Digital Single Market is one of the major political goals for EU and its Member States since digital tools have shaped, for the past last decade, how economy behaves and how economic growth is relying on IT tools. In fact, digital economy can create growth and employment all across our continent. On the other hand, digital mechanisms cover almost every economic field, from transportation to clothes, from movies to sports since online platforms have the ability to create and shape new markets, challenging traditional ones.

The Digital Agenda for Europe (DAE) is one of the initiatives under Europe 2020 Strategy and it aims to promote economic growth and social benefits by achieving the digital single market. So it is named as one of the secondary public interests that must be pursued by European administration – both national public administrations (when they apply EU law and act as European functioning administrations) and European institutions and, in that sense, especially national public administrations must feel engaged to promote this end and objective, otherwise if those are the ones to firstly resist to innovation, Internal Market adaptation to new framework standards will suffer and economic prosperity in Europe can be undermined.

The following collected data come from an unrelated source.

crystal, symmetry, system, theory, result
Ba2ZnSeO6, Fm-3m, +2.4% biaxial strain in the (001) plane, PET-MAD-S 1.6+D3(BJ) (machine-learned potential), "energy relative to the unstrained cell 6.120 meV/atom; mean in-plane stress, positive in tension 2.538 GPa"
chalcopyrite ZnGeAs₂, -, (110) in-plane biaxial strain of +2.4%, r2SCAN, "energy relative to the unstrained cell 11.88 meV/atom; mean in-plane stress, positive in tension 3.406 GPa"
Fr₂WOCl₅, I4mm, (001) in-plane biaxial strain of +3%, PBEsol, "energy relative to the unstrained cell 2.620 meV/atom; mean in-plane stress, positive in tension 0.382 GPa"
ZrSn₂S₃Se₃, P3m1, +0.75% [112̄0] uniaxial strain, r²SCAN+D3(BJ)-ATM, "energy relative to the unstrained cell 0.485 meV/atom; uniaxial stress, positive in tension 0.833 GPa"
Within PBEsol, GaBSb2(11-20) (space group P3m1, trigonal) (4.0 Å slab) is found to have a surface formation energy of 0.47 J m⁻².
Within WC, the (110) surface of white tin (tin) (10.5 Å slab) (remark: doubtful: it includes the strain energy of another functional's geometry) is found to have a surface formation energy of 0.63 J m⁻². As measured, Sn (I41/amd) has a mean surface energy of 0.68 J/m² (solid at melting point).
TaTi(110) (space group Pm-3m, cubic) (9.3 Å slab) was studied in rev-vdW-DF2 (remark: doubtful: it includes the strain energy of another functional's geometry), where its surface formation energy equals 2.16 J m⁻².
The (100) surface of alpha-cristobalite SiO2 (space group P41212) (10.1 Å film) was studied in PBEsol, where its surface formation energy equals 2.03 J m⁻². In the lab, SiO2 (amorphous, fused silica) shows a mean surface energy of 0.3 J/m² (approximate, solid-vapour).
Within WC, fcc nickel(111) (4.1 Å slab) is found to have a surface formation energy of 2.23 J m⁻². Experiment gives Ni (Fm-3m) a mean surface energy of 1.82 J/m².
Within PBE, alpha′-CoFe(110) (4.0 Å slab) (remark: doubtful: it includes the strain energy of another functional's geometry) is found to have a surface formation energy of 2.61 J m⁻².
rock-salt scandium nitride(001) (18.0 Å slab) was studied in LDA (remark: doubtful: it includes the strain energy of another functional's geometry), where its surface formation energy equals 1.52 J m⁻².
Within MACE-MPA-0 (machine-learned potential), B20 ruthenium monosilicide(001) (11.8 Å slab) is found to have a surface formation energy of 2.04 J m⁻².
wurtzite aluminum nitride(10-10) (space group P6_3mc, hexagonal) (13.5 Å slab) was studied in PBEsol, where its surface formation energy equals 2.31 J m⁻².
Within PBE, InAl2As3(010) (space group Imm2, orthorhombic) (18.7 Å slab) is found to have a surface formation energy of 0.70 J m⁻².
Within MACE-MPA-0 (machine-learned potential), the (010) surface of orthorhombic TiNiSi (space group Pnma) (7.3 Å film) is found to have a surface formation energy of 2.40 J m⁻².
Within PBE, PtNiGe2(100) (space group Pmn2_1, orthorhombic) (5.4 Å slab) (remark: doubtful: it includes the strain energy of another functional's geometry) is found to have a surface formation energy of 1.24 J m⁻².
Within PBEsol, CaHgF4(010) (space group Cmmm, orthorhombic) (11.1 Å slab) is found to have a surface formation energy of 0.42 J m⁻².
The (100) surface of RuB2 (ruthenium diboride) (space group Pmmn, orthorhombic) (5.7 Å slab) was studied in r²SCAN, where its surface formation energy equals 2.67 J m⁻².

Therefore, EU has created several mechanisms to foster interoperability solutions that would bring together institutions, national public administrations, companies and individuals. In this context, interoperability stands for “the ability of disparate and diverse organizations to interact towards mutually beneficial and agreed common goals, involving the sharing of information and knowledge between organizations, through the business processes they support, by means of the exchange of data between their respective ICT systems”. It demands and implies an effective interconnection between digital components where standardization has an essential role to play in increasing the interoperability of new technologies within the Digital Single Market. It aims to facilitate access to data and services in a protected and interoperable environment, promoting fair competition and data protection.